Some of the others that came to me were Jairus, the head of the synagogue who pleads for Jesus to heal (and raise) his daughter (Luke 8, among others), and the unnamed centurion (Luke 7 and Matthew 8), who asks Jesus to heal his servant. Both are desperately asking for Jesus to intercede to heal someone they care about, and Jesus follows through for both of them.
Then there are the sisters, Mary and Martha. It seems like their story (Luke 10, right after the Good Samaritan), and the split between being distracted by work and giving Jesus your full attention, come up a couple times a year in the Mass readings, but that may just be because it’s a story too easy to relate to.
But the one that jumped out of the Bible and grabbed me was Lazarus (John 11 and 12), the brother of Mary and Martha.* Even though he has no lines in the Bible, here’s how he shows up:
- He is a friend of Jesus. Jesus says so, as does the Johannine narrator. Jesus loves Lazarus (in fact, some scholars argue that he, not John, is the “beloved disciple” in that gospel).
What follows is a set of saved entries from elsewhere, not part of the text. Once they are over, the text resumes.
Simulation summary

Task: estimate the hybrid DFT (HSE06) result for a (110) slab of Ta₂Nb₂CrN₅ (tantalum niobium chromium nitride) (I4mm, #107) (4.3 Å thick) (remark: not the ground state; doubtful: this k-mesh is coarse for a metal).
Answer: work function 2.71 eV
CaFe2O4 (calcium ferrite) (Cmcm, orthorhombic); r2SCAN+U; formation energy -2.17 eV per atom; vs measured: CaFe2O4 (Pnma): formation enthalpy = -1476.5 kJ/mol (298 K)
LaPt4Si (lanthanum platinum silicide) (Cmmm, orthorhombic); r2SCAN meta-GGA; formation energy -0.98 eV per atom
LiCoFe4O8 (lithium cobalt iron oxide) (F-43m, cubic); r2SCAN+U; formation energy -1.62 eV per atom
LiTl2IrF6 (lithium thallium iridium fluoride) (P-3m1, trigonal); r2SCAN meta-GGA; formation energy -2.05 eV per atom
Rb2OsO4 (rubidium osmium oxide) (P63/mcm, hexagonal); r2SCAN meta-GGA; formation energy -1.51 eV per atom
HfNi2B2C (I4/mmm); r2SCAN meta-GGA; formation energy -0.44 eV per atom
YZn3P3 (yttrium zinc phosphide) (P63/mmc, hexagonal); HSE06 hybrid DFT; formation energy -0.74 eV per atom
MnVO4 (P-1); r2SCAN+rVV10; formation energy -2.38 eV per atom
Tl2Ag2HfSe4 (thallium silver hafnium selenide) (P42/nnm, tetragonal); r2SCAN+rVV10; formation energy -0.68 eV per atom
CNSBr (P21); r2SCAN+D4; formation energy 0.42 eV per atom
Ti2SnB (titanium tin boride) (R-3m, rhombohedral); r2SCAN meta-GGA; formation energy -0.56 eV per atom
CoV2O6 (cobalt metavanadate) (C2/c, monoclinic); r2SCAN+U; formation energy -2.05 eV per atom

TlSe-type InGaTe₂ [I4/mcm], +1% isotropic strain within the (110) plane; HISS; theoretical electronic band gap: 0.37 eV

We are invited into the same relationship.
- Jesus saves Lazarus from death. We profess that Jesus does the same for all of us.
- In John (the only gospel in which Lazarus appears), it’s the raising of Lazarus that sparks the plot by the religious leaders to kill Jesus. He dies for Lazarus. Which, again, we Christians profess he does for all of us.
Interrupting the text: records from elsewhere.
DFT results

[PET-MAD-S 1.6 (machine-learned potential)] Ca3Sn2GeTe6 (P1): bulk modulus B0 = 34 GPa
[SevenNet-l3i5+D3(BJ) (machine-learned potential)] Mo2SSe2Te (Pm, monoclinic): V/N = 20.3 Å3/atom
[r2SCAN meta-GGA] TaNb3V2C3 (P3m1): ΔEf = -0.58 eV per atom
[HISS] Al6WNbTi4 (C2/m, monoclinic): DOS near EF (about ±0.4 eV) = 0.457 states/eV per atom
[GGA-PBEsol] PbZr2HfO8 (I-42m, tetragonal): Hill-averaged shear modulus GH = 50.80 GPa, VRH-averaged elastic modulus E = 139.6 GPa, C11 = 411.1 GPa, C12 = 130.8 GPa, C13 = 84.92 GPa, C33 = 275.5 GPa
[GGA-PBEsol] AlNi2La2 (Immm, orthorhombic): density ρ = 6.995 g/cc, average nearest-neighbor distance = 2.701 Å, a-axis length = 4.279 Å, b-axis length = 5.471 Å, cell parameter along the c axis = 8.562 Å, average of the 15 shortest interatomic distances from the La site = 3.261 Å
[PET-OMat-S (machine-learned potential)] FeTaO4 (F222): bulk modulus B0 = 167 GPa
[HSE03] Cu3Se2 (R32, rhombohedral), on the lattice of Pd3Se2: computed band-gap energy = 0.00 eV
[GGA-PBEsol] Cd4MgSe2Te3 (R3m, rhombohedral): V/N = 31.5 Å3/atom
[GGA-PBEsol] AgLuFr2Br6 (Fm-3m, cubic), -1.5% uniaxial strain along [110]: elastic strain energy = 0.649 meV per atom, tension-positive uniaxial stress = -0.421 GPa
[DFT-LDA] NbAlPbSrO6 (F-43m, cubic) (remark: doubtful: the cell and its end members may not have kept one structure): mixing energy relative to Sr2AlNbO6 and Pb2AlNbO6 in the Fm-3m structure = -0.729 meV per atom
[r2SCAN meta-GGA] Cs2SeF2Cl4 (I4/mmm, tetragonal), +0.75% uniaxial strain along [110]: V/N = 29.2 Å3/atom
[DD-RSH-CAM] BSe (R-3m): computed minimum direct band gap = 4.182 eV
[GGA-PBEsol] AlB3P2Sb2 (Cmm2), at 12 GPa: computed band-gap energy = 0.00 eV
[HISS] CoIrMnSi (F-43m, cubic), at 12 GPa: net magnetic moment μ = 1.25 μB/atom
[PET-OMAD-S (machine-learned potential)] wurtzite silicon carbide, +1.2% shear strain between [11-20] and [1-100]: lowest ω_opt(Γ) (< 0 if imaginary) = 257.2 1/cm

My challenge, then, is to find out how to be more like Lazarus and less like the scholar of the law, when it comes to answering the question that some say is the only one that really matters:
Who is Jesus to you?
*So, reading John 11 again, I realized that the narrator seems to kind of work his way up to connecting Lazarus as a sibling of Mary and Martha. Check out John 11:1-2. Lazarus was “a certain man” from “the village of Mary and her sister Martha.” Then the narrator reminds us of Mary anointing the feet of Jesus (which is done anonymously in the other gospels), and says “her brother Lazarus was ill.” (But not Martha’s?). I’m just saying this seems like the kind of thing that happens when traditions evolve over the retelling. Nonetheless, let’s keep him in the family.